Same listing this time via a "free” search engine, now at $253.50


Unlike new books, which can be uploaded from a publisher-generated, industry-standard database, used books must be examined and entered one at a time. Moreover, the pricing which might have held within the confines of a store has to be re-examined in the context of the marketplace in which the book is sold, and then adjusted based on competitive offerings.

That said, my data entry skills are as fast as those of anyone else I know, and it still takes me a long time to do data entry for a single antique book. I can’t tell you how many nights and weekends I have stayed up late, typing entries into my store’s database in order to get enough titles online to reach critical mass in Internet sales.

Consider the situation of booksellers who own tens of thousands of titles, and are faced with this daunting task for the first time. Like many mature business owners, they may not know how to type at all, let alone how to use a computer efficiently. There are technological barriers as well: How do you use a database? What kind of Internet connection is necessary? Who is going to take digital pictures and how do you process and edit them? Where on the Internet do you even sell your books?

What about personnel? Who is going to do all this data entry, and who do you trust to do it? I’ve trained a couple of people, who shortly thereafter have gone out and started their own Internet book businesses — not a very satisfying activity.

In the end, after reaching “critical mass” in our store, we just settled on my own abilities to do data entry and developed a more relaxed attitude about the thousands of books sitting around in boxes waiting for their chance to shine online. But it remains a problem — whereas in a physical shop books of a genre can be shelved together and easily found by customers, on the Internet you cannot sell what you haven’t listed.
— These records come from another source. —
We ran r2SCAN on the CsCl-type NiAl(110) / 12.1 N atoms per nm² / CsCl-type NiAl(110) junction (listed from the bottom up, close-packed rows parallel) (remark: this method missed its lab check; an idealized interface; the parted faces rebuild; it has moments that may be an artifact; a lower structure may exist) and found that its work of separation at the weakest cut is 2.40 J m⁻².
When the Σ = 25 (534) symmetric tilt boundary with a [11-2] tilt axis in fcc Al is calculated with RPBE (remark: not checked against measurements), the work of separation (W_sep) is 1.21 J m⁻².
When the fcc Ag grain boundary (Σ13, symmetric tilt, rotation axis [001], GB plane (510)) is calculated with PBEsol (remark: not checked against measurements), the work of separation (W_sep) is 1.73 J m⁻².
We ran RPBE on hcp-Ru symmetric tilt GB, GB plane (33-61), tilt axis [1-100] (remark: not checked against measurements; may depend on the cell's size) and found that its work of separation (W_sep) is 4.77 J m⁻².
We ran r2SCAN on the Σ43 (761)[-111] symmetric tilt grain boundary in fcc Ir (remark: not checked against measurements; may depend on the cell's size) and found that its work of separation (W_sep) is 4.64 J m⁻².
When the (11-22)-twin boundary in WC-prototype TaN is calculated with PBEsol (remark: not checked against measurements), the work of separation (W_sep) is 3.98 J m⁻².
We ran PBEsol on the (011)-twin boundary in MnP-prototype NiSi (remark: not checked against measurements) and found that its work of separation (W_sep) is 3.47 J m⁻².
We ran RPBE on the symmetric Σ33 [11-2] (714) tilt GB of fcc-Rh (remark: not checked against measurements; the work of separation may be too high; may not be converged) and found that its work of separation (W_sep) is 3.12 J m⁻².
We ran RPBE on the Σ = 17 [1-10](223) symmetrical tilt boundary in NaCl-type TiN (remark: not checked against measurements) and found that its work of separation (W_sep) is 2.88 J m⁻².
We ran PBEsol on the Σ13 (431)[-111] symmetric tilt grain boundary in diamond-cubic C (remark: not checked against measurements) and found that its work of separation (W_sep) is 7.74 J m⁻².
We ran RPBE on the Σ3 (55-1)/(117)[1-10] asymmetric tilt grain boundary in CsCl-type RuAl (remark: not checked against measurements) and found that its work of separation (W_sep) is 3.10 J m⁻².
We ran PBEsol on the Σ5 (001) twist grain boundary in fluorite CoSi2 (remark: not checked against measurements; may include another fault beside the boundary; a lower structure may exist) and found that its work of separation (W_sep) is 3.98 J m⁻².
First-principles data

Within DFT-r2SCAN, substitutional fluorine on the oxygen site (F_O) (next to 3 Na, 2 Ni and 1 Pb) in Na2NiPbO4 (space group No. 10) (dopant: F, 12.5%) (remark: doubtful: the moment doesn't fit the electron count, so bands are partly filled on this k-mesh) is found to have a calculated largest Eg near the Fermi energy of 0.944 eV and a calculated electronic gap between occupied and empty levels of 0.000 eV.
Within WC, beta-tellurium trioxide is found to have a calculated largest Eg near the Fermi energy of 1.484 eV and a calculated electronic gap between occupied and empty levels of 1.484 eV. As measured, it has a band gap of 3.25 eV (VF3-type rhombohedral (phase I, beta-TeO3), powder).
Within optB88-vdW, Hf substituting for La in SrLa2O4 (space group Fd-3m) (1 in 8) (remark: doubtful: the moment doesn't fit the electron count, so bands are partly filled on this k-mesh) is found to have a calculated largest Eg near the Fermi energy of 3.158 eV and a calculated electronic gap between occupied and empty levels of 0.000 eV.
Within DFT-HSE06, substitutional sulfur on the tellurium site (S_Te) (site 1 of 2) in SrSn2Te3 (space group No. 12) (site fraction 1/15) (remark: doubtful: the cells may differ in a second way, such as a distortion that only some of them made, so their differences needn't come from the stated change) is found to have a calculated largest Eg near the Fermi energy of 1.408 eV and a calculated electronic gap between occupied and empty levels of 1.408 eV.
GeSiCSn (space group No. 24) was studied in DFT-r2SCAN, where its calculated largest Eg near the Fermi energy equals 0.621 eV and its calculated electronic gap between occupied and empty levels equals 0.621 eV.
Within r2SCAN+SOC, a neutral N vacancy (site 1 of 4) in Y6ScGaN8 (space group P2/m) (32-atom cell) is found to have a calculated largest Eg near the Fermi energy of 0.745 eV and a calculated electronic gap between occupied and empty levels of 0.000 eV.
Within DFT-r2SCAN, a neutral He interstitial in In6GaAlN8 (space group P3m1) (32-atom cell) is found to have a calculated largest Eg near the Fermi energy of 0.800 eV and a calculated electronic gap between occupied and empty levels of 0.800 eV.
Within DFT-HSE06, Cd4AlZn7S12 (space group No. 156) (dopant pair: middle) is found to have a calculated largest Eg near the Fermi energy of 2.307 eV and a calculated electronic gap between occupied and empty levels of 0.000 eV.
Substitutional mercury on the silver site (Hg_Ag) in Ag2MnF5 (space group No. 15) (site fraction 1/8) was studied in DFT-HSE06, where its calculated largest Eg near the Fermi energy equals 1.670 eV, its calculated electronic gap between occupied and empty levels equals 1.670 eV, its net spin magnetization integrated over the cell equals 1 μB and its maximum atom-resolved spin moment equals 3.461 μB.
Substitutional bromine on the oxygen site (Br_O) (2-fold site) in beta-zinc molybdate (site fraction 1/16) was studied in DFT-HSE06, where its calculated largest Eg near the Fermi energy equals 2.261 eV, its calculated electronic gap between occupied and empty levels equals 2.261 eV and its net spin magnetization integrated over the cell equals 1 μB. Experimentally, undoped ZnMoO4 (wolframite, P2/c) has a band gap of 3.22 eV.
Within DFT-r2SCAN, Ge substituting for Sn in SnGa4O7 (space group Pmn21) (1 in 4) is found to have a calculated largest Eg near the Fermi energy of 3.176 eV and a calculated electronic gap between occupied and empty levels of 3.176 eV.
Within r2SCAN+rVV10, ZrMo2O8 (space group C2/m) is found to have a calculated largest Eg near the Fermi energy of 3.311 eV and a calculated electronic gap between occupied and empty levels of 3.311 eV.
Substitutional silver on the strontium site (Ag_Sr) (12-fold site) in Ruddlesden–Popper Sr3Ti2O7 (site fraction 1/6) was studied in DD-r2SCANH, where its calculated largest Eg near the Fermi energy equals 2.193 eV, its calculated electronic gap between occupied and empty levels equals 0.000 eV, its net spin magnetization integrated over the cell equals 1 μB and its maximum atom-resolved spin moment equals 0.444 μB. Experiment gives undoped Sr3Ti2O7 (I4/mmm) a band gap of 3.14 eV (powder, UV-visible diffuse reflectance).
A neutral selenium vacancy defect (Vac_Se) in AgBiOSe (space group No. 129) (supercell size: 32 atoms) was studied in MN12-SX, where its calculated largest Eg near the Fermi energy equals 0.898 eV and its calculated electronic gap between occupied and empty levels equals 0.898 eV. When undoped AgBiOSe (P4/nmm) is measured, the band gap is 0.96 eV (powder, optical characterization).
Within HSE06+D3(BJ), substitutional indium on the tin site (In_Sn) (site 2 of 3) in Sn3PtS5Se3 (space group No. 156) (site fraction 1/9) is found to have a calculated largest Eg near the Fermi energy of 0.998 eV and a calculated electronic gap between occupied and empty levels of 0.000 eV.
Within DFT-HSE06, substitutional tantalum on the copper site (Ta_Cu) in chalcopyrite copper indium sulfide (site fraction 1/8) (remark: doubtful: the moment doesn't fit the electron count, so bands are partly filled on this k-mesh) is found to have a calculated largest Eg near the Fermi energy of 0.418 eV, a calculated electronic gap between occupied and empty levels of 0.000 eV, a net spin magnetization integrated over the cell of 1.75 μB and a maximum atom-resolved spin moment of 0.917 μB. In experiments on undoped CuInS2 (I-42d), the band gap is 1.55 eV (bulk).
Substitutional phosphorus on the oxygen site (P_O) (site 4 of 4) in Ba3Sr4O7 (space group No. 71) (site fraction 1/14) was studied in HSE12s, where its calculated largest Eg near the Fermi energy equals 1.546 eV, its calculated electronic gap between occupied and empty levels equals 1.546 eV, its net spin magnetization integrated over the cell equals 1 μB and its maximum atom-resolved spin moment equals 0.647 μB.
O substituting for N (site 4 of 6) in ScGa2Al3N6 (space group P3m1) (1 in 18) was studied in OFR2, where its calculated largest Eg near the Fermi energy equals 2.370 eV and its calculated electronic gap between occupied and empty levels equals 0.000 eV.
Within DFT-r2SCAN, C substituting for N (site 2 of 5) in Sc7InN8 (space group Pmmm) (1 in 16) (remark: doubtful: the moment doesn't fit the electron count, so bands are partly filled on this k-mesh) is found to have a calculated largest Eg near the Fermi energy of 0.294 eV and a calculated electronic gap between occupied and empty levels of 0.000 eV.
Zn substituting for Ag (site 2 of 2) in Ag2SbAlTe4 (space group I-4) (1 in 10) was studied in revPBE0, where its calculated largest Eg near the Fermi energy equals 0.895 eV and its maximum atom-resolved spin moment equals 0.071 μB.
Within HSE12, neutral copper in an interstitial position (Cu_i) in BeZnSe2 (space group No. 8) (supercell size: 32 atoms) is found to have a calculated largest Eg near the Fermi energy of 2.488 eV, a calculated electronic gap between occupied and empty levels of 0.477 eV, a net spin magnetization integrated over the cell of 1 μB and a maximum atom-resolved spin moment of 0.139 μB.
X1-lanthanum oxyorthosilicate was studied in DD-RSH-CAM, where its calculated largest Eg near the Fermi energy equals 7.750 eV and its calculated electronic gap between occupied and empty levels equals 7.750 eV. Measurements on it find an optical gap of 4.94 eV (undoped, indirect Tauc plot, diffuse reflectance).
Substitutional sulfur on the chlorine site (S_Cl) in La2CN3Cl (space group No. 65) (site fraction 1/4) was studied in DFT-HSE06 (remark: doubtful: a missing or small moment may come from starting with too little spin, or none), where its calculated largest Eg near the Fermi energy equals 2.655 eV, its calculated electronic gap between occupied and empty levels equals 0.000 eV, its net spin magnetization integrated over the cell equals 0.000 μB and its maximum atom-resolved spin moment equals 0.000 μB.
MgH6Cu3O6Cl2 (space group No. 164) was studied in N12, where its calculated largest Eg near the Fermi energy equals 0.353 eV and its calculated electronic gap between occupied and empty levels equals 0.353 eV.
Within SOGGA11-X, substitutional cobalt on the mercury site (Co_Hg) in mercury oxide (HgO) (space group No. 154) (dopant: Co, 8.33%) (remark: doubtful) is found to have a calculated largest Eg near the Fermi energy of 3.657 eV. In the lab, undoped HgO (montroydite, Pnma) shows a band gap of 1.9 eV.
Within DFT-HSE06, a neutral F interstitial in Ag3SbF12 (space group P-1) (32-atom cell) is found to have a calculated largest Eg near the Fermi energy of 0.655 eV, a calculated electronic gap between occupied and empty levels of 0.655 eV, a net spin magnetization integrated over the cell of 1 μB and a maximum atom-resolved spin moment of 0.665 μB.
Ca2SnSe4 (space group No. 55) was studied in DFT-HSE06 (remark: doubtful), where its calculated largest Eg near the Fermi energy equals 0.956 eV.
Within DFT-HSE06, As substituting for Se (next to 4 Zn) in CdZn3Se2Te2 (space group Pmm2) (1 in 8) is found to have a calculated largest Eg near the Fermi energy of 1.581 eV and a calculated electronic gap between occupied and empty levels of 0.000 eV.
Within PBE0, Hg7STe6 (space group No. 119) is found to have a calculated largest Eg near the Fermi energy of 0.400 eV and a calculated electronic gap between occupied and empty levels of 0.400 eV.
Within DFT-HSE06, substitutional nitrogen on the oxygen site (N_O) (site 2 of 4) in Na2BSO4F3 (space group No. 2) (dopant: N, 12.5%) is found to have a calculated largest Eg near the Fermi energy of 3.765 eV, a calculated electronic gap between occupied and empty levels of 3.116 eV, a net spin magnetization integrated over the cell of 1 μB and a maximum atom-resolved spin moment of 0.527 μB.
Sn4Ge4S3Se5 (space group Pm) was studied in PBE0, where its calculated largest Eg near the Fermi energy equals 1.779 eV and its calculated electronic gap between occupied and empty levels equals 1.779 eV.
A neutral indium vacancy defect (Vac_In) (site 2 of 3) in In3PAs2 (space group No. 4) (supercell size: 24 atoms) was studied in DFT-HSE06, where its calculated largest Eg near the Fermi energy equals 0.649 eV and its calculated electronic gap between occupied and empty levels equals 0.000 eV. Experimentally, undoped In3PAs2 (alloy, F-43m) has a band gap of 0.7 eV (0 K, transmission edge and photoluminescence).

Many traditional sellers have responded to this problem by giving up the ghost and selling their inventory at huge discounts to the hordes of book predators that hang around at book sales, rather than trying to climb the steep computer-and-data-entry learning curve and commit to doing this very detailed and time-consuming work on their own. And in their absence a new generation of computer-literate dealers has proliferated, whose skills lie more in the realm of computer programming than in higher education.
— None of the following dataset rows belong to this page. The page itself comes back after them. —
{"formula": "Ga9Ni2Mg3", "sg": "Immm", "xc": "r2SCAN", "shortest Ga–Ga distance [Å]": 2.53, "shortest Ni–Ga distance [Å]": 2.56, "shortest Mg–Ni distance [Å]": 2.79, "shortest Mg–Ga distance [Å]": 2.92}
{"formula": "Ca2NiRhSi2", "sg": "P-4m2", "xc": "r2SCAN", "ε″ (interband, 0.5 eV)": 41, "ε″ (interband, 0.75 eV)": 30, "ε″ (interband, 1 eV)": 19, "ε″ (interband, 1.25 eV)": 17, "ε″ (interband, 1.5 eV)": 16, "ε″ (interband, 2 eV)": 15}
{"formula": "Na2LiInBr4", "sg": "Cmcm", "xc": "r²SCAN+rVV10", "magnitude of the Li quadrupole coupling constant [MHz]": 0.0082, "Li NQR frequency ν_NQR (highest line) [MHz]": 0.0043, "main component Vzz of the EFG tensor at In [×10²¹ V/m²]": 1.06, "(Vxx − Vyy)/Vzz at the In site": 0.96, "magnitude of the In quadrupole coupling constant [MHz]": 19.7, "In NQR frequency ν_NQR (highest line) [MHz]": 3.03}
{"formula": "NpNi2Tl2S4", "sg": "C2/m", "xc": "r²SCAN shifted to the HSE06 gap", "long-wavelength index of refraction": 3.08, "high-frequency dielectric constant ε∞": 9.51, "real refractive index (589 nm)": 3.76, "Δn(λ → ∞)": 0.584, "double refraction for 589 nm light": 0.847, "photon energy hν at the 1 per micron onset of direct absorption [eV]": 1.79}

Computed values

PBEsol predicts that SrPt2GaGe(100) (space group P4/nmm, tetragonal) (4.3 Å slab) (remark: doubtful) has a N(E) within ~0.2 eV of E_F of 0.431 states/eV per atom.
mBEEF gives Hf2CuGa (space group Fm-3m) a N(E) within ~0.2 eV of E_F of 0.324 states/eV per atom and a ⟨v_F⟩ of 3.527 10⁵ m/s.
r2SCAN gives Mg4La2AuAg(110) (space group Amm2, orthorhombic) (8.0 Å slab) a N(E) within ~0.2 eV of E_F of 0.749 states/eV per atom.
PBEsol predicts that PdNi6(11-20) (space group R-3m, rhombohedral) (3.8 Å slab) has a N(E) within ~0.2 eV of E_F of 1.762 states/eV per atom, a spin polarization near E_F of -77.74 % and a maximum local spin moment of 0.875 Bohr magnetons.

These programmer-sellers have come up with solutions to the bookseller inventory problem that are large on creativity, but fall a bit short on ethics, let alone customer service and respect for the trade. Let me give you some examples…

There are dealers’ listings on all of the major bookselling trading sites that appear to be identical. They will say things like “in used or better condition, may have remainder mark” as though they are not sure what their book even looks like. These sellers are not just saving time by repeating the same description — they don’t know what their book looks like because they don’t own it. Instead they have posted hollow computer-generated listings based on ISBN numbers and have populated the description fields with stock comments, such as the all-inclusive “Very Good Condition”.